Re: Improvement of checkpoint IO scheduler for stable transaction responses

From: Greg Smith <greg(at)2ndQuadrant(dot)com>
To: KONDO Mitsumasa <kondo(dot)mitsumasa(at)lab(dot)ntt(dot)co(dot)jp>
Cc: Robert Haas <robertmhaas(at)gmail(dot)com>, Heikki Linnakangas <hlinnakangas(at)vmware(dot)com>, PostgreSQL-development <pgsql-hackers(at)postgresql(dot)org>
Subject: Re: Improvement of checkpoint IO scheduler for stable transaction responses
Date: 2013-07-23 02:53:14
Message-ID: 51EDF01A.4050006@2ndQuadrant.com
Views: Raw Message | Whole Thread | Download mbox | Resend email
Thread:
Lists: pgsql-hackers

On 7/22/13 4:52 AM, KONDO Mitsumasa wrote:
> The writeback source code which I indicated part of writeback is almost
> same as community kernel (2.6.32.61). I also read linux kernel 3.9.7,
> but it is almost same this part.

The main source code difference comes from going back to the RedHat 5
kernel, which means 2.6.18. For many of these versions, you are right
that it is only the tuning parameters that were changed in newer versions.

Optimizing performance for the old RHEL5 kernel isn't the most important
thing, but it's helpful to know the things it does very badly.

> My fsync patch is only sleep returned succece of fsync and maximum sleep
> time is set to 10 seconds. It does not cause bad for this problem.

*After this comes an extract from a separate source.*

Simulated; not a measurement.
{"formula": "SrAuIn6", "space_group": "P4/mmm", "property": "optical response and colour of a metal", "method": {"name": "r²SCAN", "program": "dft", "known_error": "In our tests on 21 metals, its reflectance near 633 nm missed the measured one by 4 percentage points in the median, but by 19 to 28 in copper, TiN and AuAl₂, and in an earlier test by 38 in VN."}, "notes": ["The spectrum is that of independent particles, without local fields or spin–orbit coupling. The free electrons' damping isn't calculated, but taken as 0.1 eV. The transitions between bands are smeared by 0.1 eV, and their lifetimes, which would smooth peaks and dips, are left out.", "A reflectance is a flat surface's at normal incidence, and the colour is that of its mirror reflection in daylight. They and ε are means over polarisations. The film is free-standing and has that mean ε, and the sunlight is AM1.5G. The sphere is far smaller than the wavelength, and a value for a range is a mean over photon energy.", "The lowest plasmon is taken as the first energy at which ε₁ rises through zero with an ε₂ under 2, or under 5 if that zero is sharp. The strongest peak of energy loss can lie far higher. Over 8 eV ε₁ often grazes zero, so the plasmon can be many eV wide, and another zero could have counted. Its energy hasn't been tested against measurement."], "structure": {"cell": {"a": 4.859, "c": 9.129}, "sites": [["Sr", "1a", 0, 0, 0], ["Au", "1b", 0, 0, 0.5], ["In", "2h", 0.5, 0.5, 0.151], ["In", "4i", 0, 0.5, 0.3314]], "relaxed_in": "r²SCAN", "starting_structure": "a calculated one from the Alexandria database"}, "values": {"unscreened_plasma_energy_of_free_electrons_eV": 5.14, "least_unscreened_plasma_energy_over_polarisations_eV": 4.02, "polarisation_of_plasmon_and_onset": "across c", "lowest_plasmon_eV": 11.0, "interband_onset_eV": null, "reflectance_percent": {"450 nm": 68, "550 nm": 63, "633 nm": 64, "650 nm": 65}, "permittivity_at_633_nm": {"ε1": -7.2, "ε2": 24}, "interband_ε2": {"0.5 eV": 58, "0.75 eV": 38, "1 eV": 32, "1.25 eV": 29, "1.5 eV": 30, "2 eV": 24, "3 eV": 14, "5 eV": 2.5}, "plasmonic_quality_−ε1/ε2_at_633_nm": 0.3, "colour_CIELAB": {"L*": 84, "a*": 1, "b*": -3, "C*": 4}, "sunlight_absorbed_by_an_opaque_piece_percent": 33, "daylight_through_a_10_nm_film_percent": 17, "width_of_hyperbolic_range_eV": 0.0, "absorption_of_a_small_sphere_in_water_um2_per_um3": {"400 to 700 nm": 11, "700 to 1350 nm": 4.3}, "mean_interband_ε2_from_800_to_2500_nm": 35}, "ground_state": {"method": "r²SCAN", "program": "dft", "energy_above_hull_meV_per_atom": 10, "magnetic_order": "none"}, "notes_on_the_results": {"notes": ["The free electrons' plasma energy is 5.14 eV (5.6 across c and 4.0 along c). The plasmon is given for light polarised across c, where the crystal conducts best. With the transitions between bands, the lowest plasmon lies at 11.00 eV, where that polarisation's ε₁ rises through zero and ε₂, with the free electrons' part, is 0.40.", "For light polarised across c, the ε₂ of the transitions between bands is already over 1 at 0.3 eV, the lowest energy that is looked at, so no onset is given. A clear window, in which it stays under 1 just above the plasmon, is looked for only where the plasmon lies under 5 eV.", "At 633 nm, by axis, ε is −12 + 22i across c and 2.3 + 28i along c. Depending on the polarisation, it reflects 67% across c and 58% along c, a contrast of 9 points.", "The absorption of a small sphere of it in water has no strong, clear peak between 0.5 and 5 eV, but rises to 169 μm² per μm³ by 5 eV. The sphere's plasmon needs ε₁ near −3.5 and a small ε₂.", "From 1.22 eV to 2.30 eV, ε₁ is negative for one polarisation and positive for another, and that is the widest of several such stretches. But to count as hyperbolic it has to be larger in size than ε₂ in both, and no such range is 0.05 eV wide. Within that stretch it comes nearest at 1.60 eV, where ε is −7.6 + 35i across c and 5.8 + 28i along c."]}, "run_times": {"this_property": ["r²SCAN single point with independent-particle optics (8 atoms, 294 k-points, 65 empty bands, k·p interpolation between the k-points): 26 min on 4 vCPUs (AMD EPYC)."]}}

It's easy to have hundreds of relations that are getting fsync calls
during a checkpoint. If you have 100 relations getting a 10 second
sleep each, you could potentially delay checkpoints by 17 minutes this
way. I regularly see systems where shared_buffers=8GB and there are 200
to 400 relation segments that need a sync during a checkpoint.

This is the biggest problem with your submission. Once you give up
following the checkpoint schedule carefully, it is very easy to end up
with large checkpoint deadline misses on production servers. If someone
thinks they are doing a checkpoint every 5 minutes, but your patch makes
them take 20 minutes instead, that is bad. They will not expect that a
crash might have to replay that much activity before the server is
useful again.

>> You also don't seem afraid of how exceeding the
>> checkpoint timeout is a very bad thing yet.
> I think it is important that why this problem was caused. We should try
> to find the cause of which program has bug or problem.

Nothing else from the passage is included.